Roughly a week before that announcement, Sakuraa had launched his own mod checker — one that nobody was using. BDILI was the competition. The "malware" label was a strategic hit, not a technical finding.
That's where the "RAT" narrative came from. It was manufactured to destroy a competing product, not based on any real analysis of the code.
History repeating itself. DTASLOI is the successor to BDILI — and it's gaining traction. Sakuraa has now flagged DTASLOI as a red flag by adding it to a list of "illegal mods."
The problem: DTASLOI contains no illegal mods. The only relevant flag is the base DLL — which every single mod shares, because all mods carry some inherent risk of triggering a platform ban. That is not unique to DTASLOI, and it is not a legitimate reason to call it illegal.
This is the same playbook as before: label the competition as dangerous to drive users away from it.
This is where it gets ironic. Sakuraa's own mod checker has been found to collect Player IDs — a data point that can be used to track players and look them up on external player trackers.
Collecting Player IDs for tracking purposes is widely considered a cheating behavior within the Gorilla Tag community. The very tool being used to call others unsafe is itself doing something arguably worse — with less transparency about it.
Yes.
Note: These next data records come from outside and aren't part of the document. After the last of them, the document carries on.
First-principles data

Task: estimate the PBEsol result for a (001) film of BaMgAg (about 9 Å thick (on the ordered crystal's own axes), with Eu for the outermost Ba).
Answer: total magnetic moment per atom 1.19 μB per atom

Q: What does EAM (force field) give for WAu4 (I4/m)?
A: The elastic stiffness constant C44 is 42.84 GPa, the frequency of the highest optical mode at Γ in the computed cell is 119.3 1/cm, the Voigt-Reuss-Hill Poisson ratio ν_VRH is 0.416, the longitudinal acoustic velocity (polycrystalline average) is 3.265 km/s, the aggregate shear-wave velocity V_S is 1.236 km/s and the Debye temperature (elastic) is 161.2 K.

Task: estimate the N12-SX result for HfPtSi (Pnma).
Answer: computed E_LUMO − E_HOMO 0.000 eV

Task: estimate the HSE06 result for a Cl-on-S substitution (ClS) (site 4 of 7) in HgZn7S7Te (Pm) (14.3% Cl).
Answer: computed largest energy gap near the Fermi level 0.495 eV and computed E_LUMO − E_HOMO 0.000 eV

Q: What does r2SCAN give for Y3CoTe (P2_1/m)?
A: The volume per atom is 26.0 Å3/atom.

Task: estimate the PBEsol result for a (100)-oriented Cr5Co surface (Cmmm) (5.9 Å film) (remark: doubtful).
Answer: surface formation energy 3.35 J m⁻²

Task: estimate the r2SCAN result for a (11-20) thin film of LaFe2Si (about 8 Å thick (on the ordered crystal's own axes), with Os for the outermost Fe).
Answer: mean density of states in a window of roughly ±0.2 eV centred on E_F 0.620 states/eV per atom, DOS spin polarization near E_F -16.15 % and maximum site-projected spin moment 2.440 Bohr magnetons

Q: What does LDA give for AuAlTe2 (I-42d)?
A: The G_VRH is 18.38 GPa, the VRH-averaged elastic modulus E is 50.24 GPa, the elastic stiffness constant C11 is 79.26 GPa, the elastic stiffness constant C12 is 55.63 GPa, the elastic stiffness constant C13 is 54.92 GPa and the elastic stiffness constant C33 is 75.74 GPa.

Task: estimate the PBEsol result for BaCF (C2/m).
Answer: E_f -1.89 eV/atom

Q: What does r2SCAN give for TaCo (P2_1/m)?
A: The mean density of states in a window of roughly ±0.4 eV centred on E_F is 0.554 states/eV per atom.

Q: What does PET-OMat-S (machine-learned potential) give for Fe13CoIr2 (P4/mmm)?
A: The elastic stiffness constant C44 is 112.0 GPa, the frequency of the highest optical mode at Γ in the computed cell is 302.0 1/cm, the mixing energy relative to Fe13Ir3 and Fe13Co3 in the P4/mmm structure is -2.124 meV per atom, the Voigt-Reuss-Hill Poisson ratio ν_VRH is 0.263, the longitudinal acoustic velocity (polycrystalline average) is 5.180 km/s and the aggregate shear-wave velocity V_S is 2.939 km/s.

Q: What does HSE06 give for a Cu-on-Ni substitution (CuNi) in UNi4Zn (F-43m) (1 in 16) (remark: doubtful: it includes the strain energy of another functional's geometry)?
A: The substitution energy E_sub is 0.46 eV.

Q: What does PET-OMat-S (machine-learned potential) give for Pt2NiAl3 (R3m)?
A: The E_f is -0.67 eV/atom.

Q: What does r2SCAN give for a neutral Ag vacancy in Ag4SnSe5 (I4/m) (40-atom cell)?
A: The average outward displacement of the defect's nearest neighbors is 0.110 angstrom and the largest displacement of a host atom is 0.192 angstrom.

Q: What does HSE06 give for a (110)-oriented L21 ScNi2Ga surface (6.3 Å film)?
A: The computed band-gap energy is 0.00 eV.

Q: What does HSE06 give for LiNiSO4F (P-1)?
A: The computed largest energy gap near the Fermi level is 5.651 eV, the computed E_LUMO − E_HOMO is 5.651 eV and the maximum site-projected spin moment is 1.788 Bohr magnetons.

Q: What does N12 give for a (100)-oriented orthorhombic lanthanum ytterbium oxide surface (Pnma) (12.0 Å film) (remark: doubtful: it includes the strain energy of another functional's geometry)?
A: The surface formation energy is 1.04 J m⁻².

Q: What does r2SCAN+D4 give for a neutral As vacancy (VAs) in In3AlP2As2 (C2) (32-atom cell, from the pure elements)?
A: The E_f is 3.12 eV.

Task: estimate the PET-MAD-S 1.6 (machine-learned potential) result for tetragonal lithium lutetium fluoride.
Answer: volume per atom 11.4 Å3/atom

Q: What does HSE06 give for a Zr-on-La substitution (ZrLa) in La2NiCuGe2 (P-6m2) (1 in 8)?
A: The mean density of states in a window of roughly ±0.4 eV centred on E_F is 0.431 states/eV per atom.

Task: estimate the PBEsol result for a (110)-oriented FeNi5 surface (Pmmm) (6.0 Å film).
Answer: E_vac − E_F 5.13 eV

Task: estimate the r2SCAN result for HfTa2Te6 (C2/m).
Answer: mean density of states in a window of roughly ±0.2 eV centred on E_F 0.534 states/eV per atom

Q: What does HSE06 give for a (010)-oriented NiAgSe3 surface (C2/m) (11.6 Å film)?
A: The computed band-gap energy is 0.00 eV.

Q: What does LDA give for a neutral H interstitial in YSc2InN (P4/mmm) (30-atom cell)?
A: The mean density of states in a window of roughly ±0.4 eV centred on E_F is 0.465 states/eV per atom.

DTASLOI does not steal your information, does not present actual malware, and does not perform any hidden actions. Every piece of data it collects is documented publicly — you're reading a page built specifically for that purpose.
Telemetry is required to use the mod, and that's disclosed upfront. What it collects, why it collects it, and how it's structured is all listed in the Terms of Service. There are no surprises.
If someone tells you DTASLOI is a RAT or malware, ask them to show you the code or a technical breakdown. They won't be able to — because that evidence doesn't exist.